**TASK TO COMPLETE**
In the review of Busman's Honeymoon, what does the reviewer say the first hundred pages of the book consist of?
** Opening PASSAGE SHOWN block **
Sunday, July 21, 2013

Review: Busman's Honeymoon (1936)

I have had a curious-disinterest-coupled-with-my-need-tofinish-series in my relationship with the Lord Peter Wimsey series. The earlier books often seem absurd, Lord Wimsey apparently becoming more and more talented as years pass by. Even the breath of freshness which is Harriet Vane cannot save the fact that Sayers often spends dozens of pages in explaining incredibly complicated clues I am certain more than half of her audience happily skips to go to the result. Sayers was brilliant, but a gripping mystery writer she was not.

It took the last Wimsey book for me to realize where the charm of her writing lies. It never lies in her mysteries. Or even in her hero. It is again, as dear old Poirot calls it, the human factor, which makes this book so beautiful. The mystery barely exists for half the book. The book is primarily about Harriet and Peter, learning what it means to married and the support the other requires. Their love, blooming in Latin and French through four books, finds a passionate outpouring in this book the author could only have written to add her own contribution to intelligent love stories. The fact that there is a murdered man is purely incidental.

Sayers writes a tale of a couple new to love and togetherness, both discovering the meaning of marriage and the confusion it brings upon them. The first hundred pages are just details of their weddings and conversations, mostly epistolary in nature. We learn a lot about the Wimsey family, more than perhaps the previous books let us. We also learn what it is like to spout French while lovemaking. It is almost mandatory to have google translate around when you read this book, there is an incredible amount of the hot and heavy stuff disguised in European languages. Even the superintendent appears to have a thorough classical education which would make the modern reader feel incredibly ill-read and ignorant.
** Closing PASSAGE SHOWN block **
** Opening INFORMATION PROVIDED block **
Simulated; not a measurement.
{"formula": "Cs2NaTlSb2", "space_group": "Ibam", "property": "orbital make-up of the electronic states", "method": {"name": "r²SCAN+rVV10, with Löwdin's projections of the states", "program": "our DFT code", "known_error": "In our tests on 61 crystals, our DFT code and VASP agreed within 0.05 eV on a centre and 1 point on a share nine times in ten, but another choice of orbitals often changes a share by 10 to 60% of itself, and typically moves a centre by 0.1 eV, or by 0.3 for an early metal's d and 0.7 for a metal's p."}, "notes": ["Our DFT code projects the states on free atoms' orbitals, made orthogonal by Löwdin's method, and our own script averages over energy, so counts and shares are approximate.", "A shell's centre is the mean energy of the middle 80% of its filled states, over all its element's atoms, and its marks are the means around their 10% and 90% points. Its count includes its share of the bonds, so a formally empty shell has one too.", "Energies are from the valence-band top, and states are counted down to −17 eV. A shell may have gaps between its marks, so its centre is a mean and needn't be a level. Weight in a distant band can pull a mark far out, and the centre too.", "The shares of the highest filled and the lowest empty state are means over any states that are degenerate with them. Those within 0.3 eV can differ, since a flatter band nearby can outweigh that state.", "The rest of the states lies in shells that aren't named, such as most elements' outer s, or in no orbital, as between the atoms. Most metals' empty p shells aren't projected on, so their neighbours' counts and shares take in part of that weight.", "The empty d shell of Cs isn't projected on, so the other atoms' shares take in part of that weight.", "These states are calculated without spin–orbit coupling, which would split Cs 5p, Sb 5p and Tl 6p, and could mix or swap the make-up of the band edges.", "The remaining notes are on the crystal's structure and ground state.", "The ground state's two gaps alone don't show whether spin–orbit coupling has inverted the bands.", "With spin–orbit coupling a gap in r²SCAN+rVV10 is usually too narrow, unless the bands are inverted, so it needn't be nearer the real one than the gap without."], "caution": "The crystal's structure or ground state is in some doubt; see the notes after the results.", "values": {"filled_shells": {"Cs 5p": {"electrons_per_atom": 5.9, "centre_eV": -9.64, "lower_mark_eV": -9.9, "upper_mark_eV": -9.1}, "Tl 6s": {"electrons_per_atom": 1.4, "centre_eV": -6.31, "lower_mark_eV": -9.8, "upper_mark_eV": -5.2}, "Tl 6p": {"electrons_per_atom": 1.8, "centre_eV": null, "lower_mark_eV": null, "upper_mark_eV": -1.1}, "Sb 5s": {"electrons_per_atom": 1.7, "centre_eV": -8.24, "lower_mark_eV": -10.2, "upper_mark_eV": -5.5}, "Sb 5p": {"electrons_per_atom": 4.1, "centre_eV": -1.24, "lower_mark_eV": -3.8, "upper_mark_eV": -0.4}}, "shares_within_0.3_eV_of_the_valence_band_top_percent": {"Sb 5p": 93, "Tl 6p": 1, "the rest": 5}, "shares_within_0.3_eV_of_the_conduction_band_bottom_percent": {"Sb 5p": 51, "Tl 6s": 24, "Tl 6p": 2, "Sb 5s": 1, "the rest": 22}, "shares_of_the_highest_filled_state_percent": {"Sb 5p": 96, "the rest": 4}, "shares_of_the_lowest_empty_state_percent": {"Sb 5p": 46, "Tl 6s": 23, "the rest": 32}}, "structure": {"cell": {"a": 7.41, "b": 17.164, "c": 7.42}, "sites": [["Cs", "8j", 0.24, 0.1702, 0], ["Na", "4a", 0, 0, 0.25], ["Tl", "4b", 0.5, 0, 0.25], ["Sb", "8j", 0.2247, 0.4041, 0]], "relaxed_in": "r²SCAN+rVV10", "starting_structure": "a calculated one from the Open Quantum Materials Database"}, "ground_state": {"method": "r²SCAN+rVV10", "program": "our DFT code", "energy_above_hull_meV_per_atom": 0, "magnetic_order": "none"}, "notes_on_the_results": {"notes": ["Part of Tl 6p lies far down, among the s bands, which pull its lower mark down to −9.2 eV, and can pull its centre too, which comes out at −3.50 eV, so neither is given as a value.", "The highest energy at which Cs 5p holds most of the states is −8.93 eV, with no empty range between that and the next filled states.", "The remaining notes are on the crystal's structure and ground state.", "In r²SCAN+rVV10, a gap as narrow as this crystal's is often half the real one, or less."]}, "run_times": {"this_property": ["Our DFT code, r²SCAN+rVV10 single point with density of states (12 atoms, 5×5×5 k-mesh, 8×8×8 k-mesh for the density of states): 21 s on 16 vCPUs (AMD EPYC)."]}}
** Closing INFORMATION PROVIDED block **
**FINAL ANSWER**
Details of the couple's weddings and conversations, mostly epistolary in nature.